__WHAT YOU SHOULD DO__
In the comments about a book and no contact, what is the title of the book that the first commenter says "we both should get"?

__TEXT PROVIDED__
+ + +
Thank you Shabby and don’t be shabby and give anyone any money– esp people you are dating! Bad–
Sounds like we both should get the book, “Women Who Love Psycopaths”, but I am too afraid to read it!!!

Bless you– keep in touch please! Be strong.

shabby:
the ”trying to understand everything” is what will make you crazy crazy crazy. i am also that type. just give me ALL the information and THEN i will be able to get through.
problem is: there IS no understanding when it comes to what these sick freaks do. NOTHING can explain their behavior. and, unfortunately, it will NEVER be okay because a good, loving person can not have a healthy relationship with someone as sick as these folks. they are seriously mentally deranged in ways we (well, I anyway) will NEVER even begin to understand.
i know in my heart i did EVERYTHING right — i was loving, faithful, loyal, fun, helpful, generous, sexy, compassionate, giving, genuine — ON AND ON. problem is, they don’t even care about that stuff unless it nets them — money, a ‘win’, a possession, a leg-up, a ego-boast, a new toy — or whatever ELSE they want at the moment!
they are the dead-ends of the universe.
NO CONTACT is EVERYTHING. if we maintain NC … WE WIN … and ultimately renew contact with our own true selves.

akitameg,
Hang in there man! You are here for a reason. You are not crazy, even though you feel like you are right now. If he were the one for you, you would not be questioning yourself about it like this, not enough to wonder if he is a sociopath. Believe that there is better for you, please! Stay here, talk to us, don’t talk to him.

shabbychic2 and LIG–I always want to understand everything, too. I tried for years to understand my x–I thought his behavior was due to ADD, or that he’d learn from his mistakes and do better next time, etc. I still want to know if he is evil or just so damaged from childhood that hes’ amoral! But you’re right, it does make you crazy. The best thing is to focus on ourselves and take care of ourselves.

akitameg–NC. Whether he is an S or not, he was not good for you. What do you do for yourself that’s fun or nurturing? Maybe when you feel like calling S, you could do something good for yourself instead?

Regarding this post on being a witness, aren’t we lucky for this website which allows us to be witnesses for each other and to validate each other!

akita: i’m a little afraid to read that book too.
i feel like it will finally confirm my deep-held suspicion that i am a freakin’ magnet for these lunatics because i’m too ‘this’ or too ‘that.’
i’m self-questioning enough already, thank you very much.
anyone already read it?
+ + +
__RAW DATA__
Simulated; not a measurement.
{"formula": "Y3IrPdAgIn3", "space_group": "P-6", "property": "optical response and colour of a metal", "method": {"name": "r²SCAN", "program": "dft", "known_error": "In our tests on 21 metals, its reflectance near 633 nm missed the measured one by 4 percentage points in the median, but by 19 to 28 in copper, TiN and AuAl₂, and in an earlier test by 38 in VN."}, "notes": ["The spectrum is that of independent particles, without local fields or spin–orbit coupling. The free electrons' damping isn't calculated, but taken as 0.1 eV. The transitions between bands are smeared by 0.1 eV, and their lifetimes, which would smooth peaks and dips, are left out.", "A reflectance is a flat surface's at normal incidence, and the colour is that of its mirror reflection in daylight. They and ε are means over polarisations. The film is free-standing and has that mean ε, and the sunlight is AM1.5G. The sphere is far smaller than the wavelength, and a value for a range is a mean over photon energy.", "The lowest plasmon is taken as the first energy at which ε₁ rises through zero with an ε₂ under 2, or under 5 if that zero is sharp. The strongest peak of energy loss can lie far higher. Over 8 eV ε₁ often grazes zero, so the plasmon can be many eV wide, and another zero could have counted. Its energy hasn't been tested against measurement."], "values": {"unscreened_plasma_energy_of_free_electrons_eV": 3.57, "least_unscreened_plasma_energy_over_polarisations_eV": 2.74, "polarisation_of_plasmon_and_onset": "along c", "lowest_plasmon_eV": 12.51, "interband_onset_eV": null, "reflectance_percent": {"450 nm": 47, "550 nm": 52, "633 nm": 55, "650 nm": 55}, "permittivity_at_633_nm": {"ε1": -1.1, "ε2": 20}, "interband_ε2": {"0.5 eV": 46, "0.75 eV": 30, "1 eV": 20, "1.25 eV": 32, "1.5 eV": 26, "2 eV": 19, "3 eV": 14, "5 eV": 6.2}, "plasmonic_quality_−ε1/ε2_at_633_nm": 0.06, "colour_CIELAB": {"L*": 78, "a*": -1, "b*": 5, "C*": 5}, "sunlight_absorbed_by_an_opaque_piece_percent": 43, "daylight_through_a_10_nm_film_percent": 25, "width_of_hyperbolic_range_eV": 0.0, "absorption_of_a_small_sphere_in_water_um2_per_um3": {"400 to 700 nm": 16, "700 to 1350 nm": 5.4}, "mean_interband_ε2_from_800_to_2500_nm": 29}, "structure": {"cell": {"a": 7.767, "c": 3.798}, "sites": [["Y", "3j", 0.0671, 0.3156, 0], ["Ir", "1b", 0, 0, 0.5], ["Pd", "1d", "1/3", "2/3", 0.5], ["Ag", "1e", "2/3", "1/3", 0], ["In", "3k", 0.4006, 0.3391, 0.5]], "relaxed_in": "r²SCAN", "starting_structure": "a calculated one from the Open Quantum Materials Database"}, "ground_state": {"method": "r²SCAN", "program": "dft", "energy_above_hull_meV_per_atom": 0, "magnetic_order": "none"}, "notes_on_the_results": {"notes": ["The free electrons' plasma energy is 3.57 eV (2.7 across c and 4.8 along c). The plasmon is given for light polarised along c, where the crystal conducts best. That polarisation's ε₁ first rises through zero at 1.07 eV, but with an ε₂ of 15 that is too damped to count as a plasmon. The lowest zero that is sharp, or has little loss, is the plasmon at 12.51 eV.", "Up to 8 eV, the mean ε₂ of the transitions between bands has a local peak of 32 at 1.3 eV. For light polarised along c, the ε₂ of the transitions between bands is already over 1 at 0.3 eV, the lowest energy that is looked at, so no onset is given. A clear window, in which it stays under 1 just above the plasmon, is looked for only where the plasmon lies under 5 eV.", "At 633 nm, by axis, ε is 0.72 + 20i across c and −4.8 + 20i along c. Depending on the polarisation, it reflects 53% across c and 59% along c, a contrast of 6 points.", "The absorption of a small sphere of it in water has no strong, clear peak between 0.5 and 5 eV, but rises to 85 μm² per μm³ by 5 eV. The sphere's plasmon needs ε₁ near −3.5 and a small ε₂.", "From 2.73 eV to 3.03 eV, ε₁ is negative for one polarisation and positive for another, and that is the widest of several such stretches. But to count as hyperbolic it has to be larger in size than ε₂ in both, and no such range is 0.05 eV wide. Within that stretch it comes nearest at 2.84 eV, where ε is 0.99 + 14i across c and −1.2 + 14i along c."]}, "run_times": {"this_property": ["r²SCAN single point with independent-particle optics (9 atoms, 432 k-points, 82 empty bands, k·p interpolation between the k-points): 36 min on 16 vCPUs (AMD EPYC)."]}}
+ + +
__PROBLEM SOLUTION__
“Women Who Love Psycopaths”